EXERCISE DETAILS:
Go through the following data and transcribe exactly the stretch of lines from the one holding "Hf4ZrRh (P4/mmm) |" to the one holding "AlB3N3P (P-6m2) |", both included.

SUPPLIED RECORDS:
◆ ◆ ◆ ◆ ◆
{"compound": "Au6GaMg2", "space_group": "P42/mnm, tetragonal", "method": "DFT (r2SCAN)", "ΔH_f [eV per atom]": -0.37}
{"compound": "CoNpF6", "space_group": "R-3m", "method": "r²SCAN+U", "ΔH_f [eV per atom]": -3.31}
◆ ◆ ◆ ◆ ◆
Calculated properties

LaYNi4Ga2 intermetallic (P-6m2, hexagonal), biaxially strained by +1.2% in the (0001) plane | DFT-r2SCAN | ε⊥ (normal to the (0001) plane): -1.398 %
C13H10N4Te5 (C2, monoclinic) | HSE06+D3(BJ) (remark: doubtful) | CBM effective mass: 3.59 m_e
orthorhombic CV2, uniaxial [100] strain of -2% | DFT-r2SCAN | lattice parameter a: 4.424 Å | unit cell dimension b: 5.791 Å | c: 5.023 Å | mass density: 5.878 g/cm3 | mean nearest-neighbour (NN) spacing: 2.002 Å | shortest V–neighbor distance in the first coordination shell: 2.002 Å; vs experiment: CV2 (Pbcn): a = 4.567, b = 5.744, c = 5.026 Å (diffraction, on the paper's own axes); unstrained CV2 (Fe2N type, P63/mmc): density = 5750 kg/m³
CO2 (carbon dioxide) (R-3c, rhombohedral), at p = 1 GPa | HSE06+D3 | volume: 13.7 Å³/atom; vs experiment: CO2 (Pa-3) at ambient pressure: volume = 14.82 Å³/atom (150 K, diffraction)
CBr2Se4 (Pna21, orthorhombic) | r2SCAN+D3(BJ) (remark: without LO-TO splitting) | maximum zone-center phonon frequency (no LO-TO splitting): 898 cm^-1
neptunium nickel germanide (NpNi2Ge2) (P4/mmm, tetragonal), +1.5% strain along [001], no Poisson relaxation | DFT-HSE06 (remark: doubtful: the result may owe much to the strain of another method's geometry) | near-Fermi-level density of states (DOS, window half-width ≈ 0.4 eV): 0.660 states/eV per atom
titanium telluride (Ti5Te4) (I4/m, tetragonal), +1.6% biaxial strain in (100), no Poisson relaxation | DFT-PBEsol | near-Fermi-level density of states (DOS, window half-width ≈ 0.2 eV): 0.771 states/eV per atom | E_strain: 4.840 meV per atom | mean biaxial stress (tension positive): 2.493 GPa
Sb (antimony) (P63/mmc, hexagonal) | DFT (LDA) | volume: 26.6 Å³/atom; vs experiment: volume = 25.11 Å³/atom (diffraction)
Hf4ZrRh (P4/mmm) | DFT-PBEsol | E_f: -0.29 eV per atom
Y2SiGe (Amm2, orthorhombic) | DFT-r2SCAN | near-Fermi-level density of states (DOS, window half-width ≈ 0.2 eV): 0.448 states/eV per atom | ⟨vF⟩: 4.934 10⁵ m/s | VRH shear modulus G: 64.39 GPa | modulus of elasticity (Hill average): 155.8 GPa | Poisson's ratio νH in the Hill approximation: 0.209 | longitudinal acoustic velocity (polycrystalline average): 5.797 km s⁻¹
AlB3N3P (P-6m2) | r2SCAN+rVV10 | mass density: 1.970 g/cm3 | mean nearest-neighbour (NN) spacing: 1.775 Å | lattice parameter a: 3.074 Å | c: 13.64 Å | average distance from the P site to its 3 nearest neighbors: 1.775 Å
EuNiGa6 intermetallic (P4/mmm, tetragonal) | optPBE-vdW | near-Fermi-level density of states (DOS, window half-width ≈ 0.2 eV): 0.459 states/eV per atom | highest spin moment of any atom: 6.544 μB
◆ ◆ ◆ ◆ ◆
RESPONSE FOR THIS EXERCISE:
Hf4ZrRh (P4/mmm) | DFT-PBEsol | E_f: -0.29 eV per atom
Y2SiGe (Amm2, orthorhombic) | DFT-r2SCAN | near-Fermi-level density of states (DOS, window half-width ≈ 0.2 eV): 0.448 states/eV per atom | ⟨vF⟩: 4.934 10⁵ m/s | VRH shear modulus G: 64.39 GPa | modulus of elasticity (Hill average): 155.8 GPa | Poisson's ratio νH in the Hill approximation: 0.209 | longitudinal acoustic velocity (polycrystalline average): 5.797 km s⁻¹
AlB3N3P (P-6m2) | r2SCAN+rVV10 | mass density: 1.970 g/cm3 | mean nearest-neighbour (NN) spacing: 1.775 Å | lattice parameter a: 3.074 Å | c: 13.64 Å | average distance from the P site to its 3 nearest neighbors: 1.775 Å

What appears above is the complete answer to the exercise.